It was a tiny home with two small bedrooms, a kitchen, and a cramped living room that housed eight people. The floor was cement that had once been painted grass green but was mostly now a pitted grey and brown. I was told that the wife was only thirty-nine, but she looked much closer to fifty. A lot of children, long days picking coffee, and poverty will do that to a person.

Three of the children and their parents served us gasolina cut with papaya juice and ice cubes, so we stayed for a while and had stilted conversation with very little common language between us. The walls were of an old, whitewashed cement and the living room furniture was worn and bereft of stuffing, but still there was a television at one end of the room playing some ridiculous spanish program hosted by men pretending to be drunk bums. A salvaged exercise bike sat in the corner.
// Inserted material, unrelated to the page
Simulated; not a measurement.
{"formula": "Cs3La2NpTe6", "space_group": "C2/m", "property": "Bader charges", "method": {"name": "r²SCAN+rVV10, with Bader's analysis of the density", "program": "our DFT code", "known_error": "In our tests on over 100 crystals, our DFT code's and VASP's mean charges of an element differed by 0.01 e in the median, and by about 0.3 e at most, in perchlorates, where our DFT code's match a calculation with all the electrons."}, "notes": ["A Bader charge is not an oxidation state: in a salt it's usually smaller, and in an alloy it also counts how the atoms share the space.", "Our own script averages the atoms' charges, and gives any maximum of the density on a bond between two like atoms of a non-metal or metalloid to those atoms.", "The values leave out spin–orbit coupling.", "The remaining notes are on the crystal's structure and ground state.", "A partly filled 5f shell has several states in r²SCAN, and a calculation can end in one that is up to 0.1 eV per atom above the lowest, with another gap and another ranking of the magnetic orders.", "The ground state's moments on neptunium are the spins alone, without the orbital moments that spin–orbit coupling brings. The real moments on neptunium, and their order, may be quite different, or they may vanish.", "Spin–orbit coupling, which is left out, splits the 5f bands of neptunium, and may change the band gap markedly.", "With moments on an open 5f shell, the gap in r²SCAN+rVV10 was typically one to two thirds of HSE06's in our tests, both without spin–orbit coupling, which may narrow them.", "r²SCAN+rVV10 can choose the wrong magnetic order, or give one to a crystal that really has none."], "caution": "The crystal's structure or ground state is in some doubt; see the notes after the results.", "structure": {"cell": {"a": 8.139, "b": 14.071, "c": 9.26, "beta": 106.94}, "sites": [["Cs", "2a", 0, 0, 0], ["Cs", "4g", 0, 0.3316, 0], ["La", "4h", 0, 0.1663, 0.5], ["Np", "2d", 0, 0.5, 0.5], ["Te", "4i", 0.2375, 0, 0.6981], ["Te", "8j", 0.2303, 0.336, 0.6974]], "relaxed_in": "r²SCAN+rVV10", "starting_structure": "a calculated one from the Alexandria database"}, "values": {"mean_charges_e": {"Cs": 0.76, "La": 1.76, "Np": 1.7, "Te": -1.25}, "mean_basin_volumes_Å3": {"Cs": 41.0, "La": 24.0, "Np": 24.5, "Te": 51.8}}, "ground_state": {"method": "r²SCAN+rVV10", "program": "our DFT code", "energy_above_hull_meV_per_atom": 0, "magnetic_order": "ferromagnetic", "kind_of_order_is_decided_in_this_method": false}, "notes_on_the_results": {"notes": ["The remaining notes are on the crystal's structure and ground state.", "The magnetic order is undecided, since the lowest states are too close to rank with confidence. The spins lie 8.1 Å or more apart and hardly couple, so they would be paramagnetic at all but the lowest temperatures.", "The gap depends on the order: in r²SCAN+rVV10 and on the same k-points, another state, with opposed spins and no net moment, has a gap that is 0.13 eV wider."]}, "run_times": {"this_property": ["Our DFT code, r²SCAN+rVV10 single point with Bader charges (12 atoms, 96 k-points, spin-polarised): 2.6 min on 16 vCPUs (Intel Xeon)."]}}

I could not figure out who would ever need to use it when they all had to walk at least several kilometers a day.

After a lot of smiling and nodding, we turned down a second round of gasolina to avoid overstaying our welcome. People here are so hospitable, and it would be easy to abuse it. The family stood in the doorway and waved at us the whole time we were climbing into D's vehicle and pulling around past their house.


During our drive back down the hill, D kept slowing down and pointing out these little brown lumps ahead of us on the road. Being that I am from Saskatchewan, I thought they must be gophers, but D shook his head and told us to watch as he drove up to them. Just as we were about to hit one, it flapped up swiftly through the shine of the headlights. They were birds! They nestled into depressions in the dust and took off like last-minute cats in the suburbs.

Priscilla the pig in Costa Rica

D had the top off his vehicle due to an incident involving transportation of a pig and a lot of manure the night before, so during the drive the cool evening air ran over my skin while I smoked cheap cigarettes and noticed how high Orion was in the sky. I was almost unaware of all the minor accidents we were skirting as we skidded down the hill, because the blanket of lights scattered along the velvet-black valley made me feel as if we were all floating, swaying in a current.

Who was I to drink their gasolina and papaya juice? Who was I take up space in their living room and smile like Howdy Doody at conversations that I could not understand? Who was I to say gracias and then climb into the back of a shiny 4X4?

No one. I was no one. I was a novelty. I was an oversized, overpale curiosity warming a couch cushion. I was a gringo whose foreign name they had forgotten before we left. I was no one, and it felt fucking stupendous to find myself on a dirt road on a mountain under an impossibly wide sky being so much nothing.